Once you have convened a circular firing squad, I believe the standard procedure is for the executioners to shoot each other. In the curious case of Shirley Sherrod, everyone seems to have turned his gun on himself.
In case you missed the mess, allow me to reconstruct it. Conservative gotcha artist Andrew Breitbart posted clips edited from a speech before the NAACP by Ms. Sherrod, "head of the United States Department of Agriculture's rural development office in Georgia." In Richard Cohen's words:
Sherrod was caught on video supposedly telling an NAACP meeting last March that she had not given a certain farmer the service he deserved because he was white.
Well, she didn't "supposedly" tell the NAACP that. She did say that. Transcript from Powerline:
[T]he first time I was faced with having to help a white farmer save his farm he took a long time talking. ... But he had come to me for help. What he didn't know while he was taking all that time trying to show he was superior to me was, I was trying to decide just how much help I was going to give him. [Laughter from the NCAAP group.] I was struggling with the fact that so many black people had lost their farm land. And here I was faced with having to help a white person save their land. So I didn't give him the full force of what I could do. I did enough .... I took him to a white lawyer that had attended some of the training that we had provided.... So I figured if I take him to one of them, that his own kind would take care of him.
Breitbart and Powerline and, I gather, Fox News, reported that as evidence of reverse racism and it echoed about the net.
In short order the Obama Administration fired Ms. Sherrod, and the NAACP applauded the decision. Of course, the Obama people didn't bother to read the whole speech. Not reading the whole thing is more or less their MO.
There was only one problem. The Breitbart clip was taken altogether out of context. The first half of Ms. Sherrod's speech was in fact a splendid piece of rhetoric (not that I agree with everything she says). She is a pious woman who has come through a lot, and if I am to be judged one day, I hope I don't have to meet her standard. Here is the complete speech.
She begins with the story of her father who was murdered by a White man who was not indicted, because at that time in that place, he could not be indicted. She tells the above story to explain what she herself had to overcome. The point of the story, she clearly insists, is that "it's not about race it's about poverty." In her telling, she ended up helping the farmer. I heard the man himself on NPR. He says she saved his farm. Within hours the USDA and the NAACP were both back-tracking, complaining that they had been snookered by Breitbart. They were, but it wasn't hard, was it?
It's good to have people like Breitbart around. They are the watchdogs of democracy, looking for any hint of mischief on the other side. But to do that job effectively, they have to be scrupulously honest. Breitbart wasn't honest in this case. He cooked the books and distorted the meaning of Sherrod's words. He has done serious damage to his reputation. Powerline is one of the best and most responsible conservative blogs, but they haven't come clean on this either.
Why did the Obama Administration and the NAACP act so quickly to throw Ms. Sherrod under the bus? The Administration was concentrating on its financial reform bill, and surely didn't want this to crowd it out. It did anyway.

WHAT IS NEEDED:
Check each statement against the Sherrod commentary above and answer yes or no, quoting the deciding words: (a) the NAACP initially opposed Sherrod's firing; (b) the farmer credits Sherrod with saving his farm; (c) the Administration was focused on financial reform legislation at the time.

SOURCE MATERIAL:

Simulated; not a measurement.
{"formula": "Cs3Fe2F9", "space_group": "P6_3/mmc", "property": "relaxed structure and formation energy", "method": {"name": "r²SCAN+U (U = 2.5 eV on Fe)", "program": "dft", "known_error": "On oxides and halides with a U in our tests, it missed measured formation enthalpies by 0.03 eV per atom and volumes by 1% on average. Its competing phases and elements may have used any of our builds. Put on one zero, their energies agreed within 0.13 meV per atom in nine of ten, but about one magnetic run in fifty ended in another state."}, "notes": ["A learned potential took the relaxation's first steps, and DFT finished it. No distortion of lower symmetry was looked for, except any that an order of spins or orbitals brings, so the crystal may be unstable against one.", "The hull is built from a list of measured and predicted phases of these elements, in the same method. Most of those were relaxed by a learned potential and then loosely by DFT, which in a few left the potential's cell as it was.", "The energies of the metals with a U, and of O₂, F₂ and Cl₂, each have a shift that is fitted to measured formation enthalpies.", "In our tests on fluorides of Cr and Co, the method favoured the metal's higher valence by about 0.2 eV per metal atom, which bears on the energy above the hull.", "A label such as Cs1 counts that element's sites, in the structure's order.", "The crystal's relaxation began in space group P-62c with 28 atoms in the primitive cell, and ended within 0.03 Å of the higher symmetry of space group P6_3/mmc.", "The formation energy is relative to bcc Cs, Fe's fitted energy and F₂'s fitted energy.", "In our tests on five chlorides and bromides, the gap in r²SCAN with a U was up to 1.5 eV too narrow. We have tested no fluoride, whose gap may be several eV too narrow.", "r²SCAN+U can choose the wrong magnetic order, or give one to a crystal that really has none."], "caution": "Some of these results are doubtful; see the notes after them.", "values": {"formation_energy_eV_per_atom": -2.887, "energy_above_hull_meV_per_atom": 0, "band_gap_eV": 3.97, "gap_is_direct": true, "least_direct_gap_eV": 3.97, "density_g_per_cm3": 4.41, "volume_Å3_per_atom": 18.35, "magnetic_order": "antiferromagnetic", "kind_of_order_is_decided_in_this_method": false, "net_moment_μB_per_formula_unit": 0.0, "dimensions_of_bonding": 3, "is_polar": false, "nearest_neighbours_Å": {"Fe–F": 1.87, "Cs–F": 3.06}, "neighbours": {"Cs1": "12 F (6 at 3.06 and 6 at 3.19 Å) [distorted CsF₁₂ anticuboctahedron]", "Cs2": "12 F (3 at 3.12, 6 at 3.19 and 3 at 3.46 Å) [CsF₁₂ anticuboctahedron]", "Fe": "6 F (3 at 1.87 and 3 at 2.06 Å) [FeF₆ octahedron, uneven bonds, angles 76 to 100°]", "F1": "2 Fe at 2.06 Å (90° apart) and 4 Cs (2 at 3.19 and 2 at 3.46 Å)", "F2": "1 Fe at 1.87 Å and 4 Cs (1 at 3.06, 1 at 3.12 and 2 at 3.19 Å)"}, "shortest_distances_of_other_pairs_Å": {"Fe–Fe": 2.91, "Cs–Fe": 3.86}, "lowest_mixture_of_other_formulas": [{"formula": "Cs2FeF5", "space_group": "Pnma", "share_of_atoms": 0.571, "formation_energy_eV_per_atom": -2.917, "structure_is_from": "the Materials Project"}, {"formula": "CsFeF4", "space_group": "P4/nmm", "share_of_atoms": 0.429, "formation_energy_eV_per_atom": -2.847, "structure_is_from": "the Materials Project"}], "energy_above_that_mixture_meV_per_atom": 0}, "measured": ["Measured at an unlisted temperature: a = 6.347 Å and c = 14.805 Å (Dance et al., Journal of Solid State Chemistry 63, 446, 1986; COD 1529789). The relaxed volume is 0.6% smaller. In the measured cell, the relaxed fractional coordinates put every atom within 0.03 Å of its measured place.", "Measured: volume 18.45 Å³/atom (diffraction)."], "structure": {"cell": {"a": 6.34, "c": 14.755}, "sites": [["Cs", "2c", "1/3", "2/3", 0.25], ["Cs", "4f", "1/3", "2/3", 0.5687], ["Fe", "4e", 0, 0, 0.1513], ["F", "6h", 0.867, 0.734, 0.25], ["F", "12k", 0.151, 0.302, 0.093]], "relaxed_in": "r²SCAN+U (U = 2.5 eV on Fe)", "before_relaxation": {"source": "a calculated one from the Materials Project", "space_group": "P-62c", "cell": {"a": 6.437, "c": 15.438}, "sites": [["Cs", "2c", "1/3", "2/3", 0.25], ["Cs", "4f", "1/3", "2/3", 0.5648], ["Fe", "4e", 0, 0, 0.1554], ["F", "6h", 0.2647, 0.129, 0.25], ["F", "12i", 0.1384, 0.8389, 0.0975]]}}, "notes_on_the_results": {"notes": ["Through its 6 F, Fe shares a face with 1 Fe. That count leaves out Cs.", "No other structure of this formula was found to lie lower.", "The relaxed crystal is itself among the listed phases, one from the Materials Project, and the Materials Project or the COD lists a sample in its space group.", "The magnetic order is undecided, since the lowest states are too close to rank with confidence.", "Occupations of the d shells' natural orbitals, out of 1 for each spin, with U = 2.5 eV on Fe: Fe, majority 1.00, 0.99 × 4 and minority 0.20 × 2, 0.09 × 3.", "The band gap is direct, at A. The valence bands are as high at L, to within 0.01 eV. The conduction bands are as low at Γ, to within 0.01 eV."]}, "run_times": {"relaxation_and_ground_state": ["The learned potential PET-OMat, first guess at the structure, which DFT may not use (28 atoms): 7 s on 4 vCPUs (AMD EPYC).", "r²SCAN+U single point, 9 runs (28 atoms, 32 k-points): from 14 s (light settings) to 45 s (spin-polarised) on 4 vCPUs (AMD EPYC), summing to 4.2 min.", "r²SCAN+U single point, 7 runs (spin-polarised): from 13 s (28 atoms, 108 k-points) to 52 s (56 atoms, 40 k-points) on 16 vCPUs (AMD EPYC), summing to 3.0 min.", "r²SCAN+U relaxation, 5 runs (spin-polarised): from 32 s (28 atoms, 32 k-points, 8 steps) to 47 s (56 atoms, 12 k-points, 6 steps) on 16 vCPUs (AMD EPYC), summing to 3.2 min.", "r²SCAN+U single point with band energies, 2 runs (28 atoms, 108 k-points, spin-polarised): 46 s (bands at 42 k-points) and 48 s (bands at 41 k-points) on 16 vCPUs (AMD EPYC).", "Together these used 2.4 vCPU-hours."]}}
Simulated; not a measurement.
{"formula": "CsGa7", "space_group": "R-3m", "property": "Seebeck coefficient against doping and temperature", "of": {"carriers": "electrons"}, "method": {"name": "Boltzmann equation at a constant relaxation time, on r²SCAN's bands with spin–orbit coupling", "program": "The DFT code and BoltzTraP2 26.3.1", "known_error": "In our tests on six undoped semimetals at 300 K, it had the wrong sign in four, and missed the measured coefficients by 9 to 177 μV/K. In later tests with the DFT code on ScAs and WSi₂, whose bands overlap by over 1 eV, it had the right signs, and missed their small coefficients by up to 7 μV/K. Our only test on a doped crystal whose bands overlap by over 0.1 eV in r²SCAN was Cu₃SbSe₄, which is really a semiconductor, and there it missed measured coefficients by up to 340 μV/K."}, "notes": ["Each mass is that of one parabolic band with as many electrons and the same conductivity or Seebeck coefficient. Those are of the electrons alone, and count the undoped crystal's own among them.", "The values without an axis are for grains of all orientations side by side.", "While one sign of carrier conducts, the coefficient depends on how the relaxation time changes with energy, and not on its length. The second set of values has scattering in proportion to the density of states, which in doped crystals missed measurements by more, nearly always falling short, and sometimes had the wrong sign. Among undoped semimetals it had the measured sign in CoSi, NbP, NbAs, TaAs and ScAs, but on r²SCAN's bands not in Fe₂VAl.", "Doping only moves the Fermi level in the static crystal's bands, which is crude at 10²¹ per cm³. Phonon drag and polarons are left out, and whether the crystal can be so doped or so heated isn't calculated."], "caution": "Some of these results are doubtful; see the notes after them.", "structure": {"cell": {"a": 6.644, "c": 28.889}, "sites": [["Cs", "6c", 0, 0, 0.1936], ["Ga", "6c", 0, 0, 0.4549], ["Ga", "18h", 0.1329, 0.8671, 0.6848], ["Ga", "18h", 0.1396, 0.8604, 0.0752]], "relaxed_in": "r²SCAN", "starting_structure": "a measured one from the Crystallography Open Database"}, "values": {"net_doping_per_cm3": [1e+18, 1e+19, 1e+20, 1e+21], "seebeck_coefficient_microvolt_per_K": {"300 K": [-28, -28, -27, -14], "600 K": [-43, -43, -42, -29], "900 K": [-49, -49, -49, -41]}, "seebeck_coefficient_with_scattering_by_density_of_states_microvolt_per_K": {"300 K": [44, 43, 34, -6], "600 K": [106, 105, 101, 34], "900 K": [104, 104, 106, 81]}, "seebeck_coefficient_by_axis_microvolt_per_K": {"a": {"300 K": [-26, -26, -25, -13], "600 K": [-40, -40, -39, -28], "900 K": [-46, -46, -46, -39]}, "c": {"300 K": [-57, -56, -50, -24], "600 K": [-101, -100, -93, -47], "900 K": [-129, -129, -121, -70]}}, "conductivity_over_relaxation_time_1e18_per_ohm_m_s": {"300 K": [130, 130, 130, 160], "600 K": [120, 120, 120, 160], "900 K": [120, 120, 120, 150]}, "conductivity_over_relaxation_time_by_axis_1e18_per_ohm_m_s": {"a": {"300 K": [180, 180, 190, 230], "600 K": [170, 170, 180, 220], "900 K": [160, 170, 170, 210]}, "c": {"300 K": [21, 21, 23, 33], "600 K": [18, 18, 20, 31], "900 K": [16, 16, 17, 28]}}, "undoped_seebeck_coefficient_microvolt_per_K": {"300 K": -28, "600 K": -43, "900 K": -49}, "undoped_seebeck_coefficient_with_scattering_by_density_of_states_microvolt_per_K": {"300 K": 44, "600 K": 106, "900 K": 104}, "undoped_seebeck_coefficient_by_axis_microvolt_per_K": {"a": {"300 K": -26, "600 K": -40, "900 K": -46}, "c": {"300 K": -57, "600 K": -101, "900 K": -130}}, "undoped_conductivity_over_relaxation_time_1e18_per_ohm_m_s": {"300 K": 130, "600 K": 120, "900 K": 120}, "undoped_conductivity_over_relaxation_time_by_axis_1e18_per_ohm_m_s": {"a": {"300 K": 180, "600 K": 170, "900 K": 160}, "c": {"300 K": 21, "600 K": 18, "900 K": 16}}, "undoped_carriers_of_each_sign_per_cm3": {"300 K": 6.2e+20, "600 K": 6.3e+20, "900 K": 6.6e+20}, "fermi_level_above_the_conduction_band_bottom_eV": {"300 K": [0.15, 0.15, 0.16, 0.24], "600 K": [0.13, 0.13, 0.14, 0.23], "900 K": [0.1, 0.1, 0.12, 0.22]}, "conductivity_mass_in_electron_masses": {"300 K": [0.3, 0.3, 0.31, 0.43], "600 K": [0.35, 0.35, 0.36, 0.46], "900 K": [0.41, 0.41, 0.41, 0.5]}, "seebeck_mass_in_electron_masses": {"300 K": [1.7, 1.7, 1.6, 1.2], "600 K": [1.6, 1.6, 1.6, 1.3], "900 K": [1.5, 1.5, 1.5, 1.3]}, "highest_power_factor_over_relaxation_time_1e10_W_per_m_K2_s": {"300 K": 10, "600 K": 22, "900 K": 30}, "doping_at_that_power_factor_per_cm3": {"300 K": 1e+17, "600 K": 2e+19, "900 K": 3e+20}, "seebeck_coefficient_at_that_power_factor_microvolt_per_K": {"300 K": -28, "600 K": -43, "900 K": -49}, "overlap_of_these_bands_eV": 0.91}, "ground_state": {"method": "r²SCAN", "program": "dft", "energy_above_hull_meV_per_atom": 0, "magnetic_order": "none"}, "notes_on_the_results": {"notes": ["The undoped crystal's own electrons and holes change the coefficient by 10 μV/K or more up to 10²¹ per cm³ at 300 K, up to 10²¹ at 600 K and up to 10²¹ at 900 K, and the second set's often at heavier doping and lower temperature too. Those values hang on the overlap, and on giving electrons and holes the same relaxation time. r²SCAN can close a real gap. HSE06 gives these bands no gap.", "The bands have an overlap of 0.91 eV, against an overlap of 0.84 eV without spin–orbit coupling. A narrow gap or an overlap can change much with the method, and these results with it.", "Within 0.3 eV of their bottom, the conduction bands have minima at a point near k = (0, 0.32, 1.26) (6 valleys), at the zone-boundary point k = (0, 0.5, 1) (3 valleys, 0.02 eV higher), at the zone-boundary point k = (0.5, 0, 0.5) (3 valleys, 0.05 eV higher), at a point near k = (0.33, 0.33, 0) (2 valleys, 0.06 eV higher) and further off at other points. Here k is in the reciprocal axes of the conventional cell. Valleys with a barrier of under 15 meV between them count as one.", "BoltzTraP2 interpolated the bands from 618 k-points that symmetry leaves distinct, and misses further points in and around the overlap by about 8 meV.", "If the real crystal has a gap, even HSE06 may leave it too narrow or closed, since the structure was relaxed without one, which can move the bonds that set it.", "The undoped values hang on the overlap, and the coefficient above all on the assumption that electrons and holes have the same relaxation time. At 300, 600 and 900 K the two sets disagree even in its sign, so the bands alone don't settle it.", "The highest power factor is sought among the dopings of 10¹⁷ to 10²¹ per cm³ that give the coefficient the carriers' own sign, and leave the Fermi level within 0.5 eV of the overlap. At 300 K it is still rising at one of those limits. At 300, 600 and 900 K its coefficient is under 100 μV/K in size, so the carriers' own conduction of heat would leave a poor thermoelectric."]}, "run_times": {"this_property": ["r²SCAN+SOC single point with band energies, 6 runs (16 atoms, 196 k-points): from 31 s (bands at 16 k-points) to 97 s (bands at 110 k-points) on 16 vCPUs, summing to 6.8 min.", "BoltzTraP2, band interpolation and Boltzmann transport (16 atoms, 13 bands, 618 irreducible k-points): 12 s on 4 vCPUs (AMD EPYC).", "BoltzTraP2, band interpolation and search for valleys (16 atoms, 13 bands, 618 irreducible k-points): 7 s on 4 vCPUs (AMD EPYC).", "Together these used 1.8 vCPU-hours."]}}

RESPONSE AREA:
(a) No: "the Obama Administration fired Ms. Sherrod, and the NAACP applauded the decision."
(b) Yes: "He says she saved his farm."
(c) Yes: "The Administration was concentrating on its financial reform bill".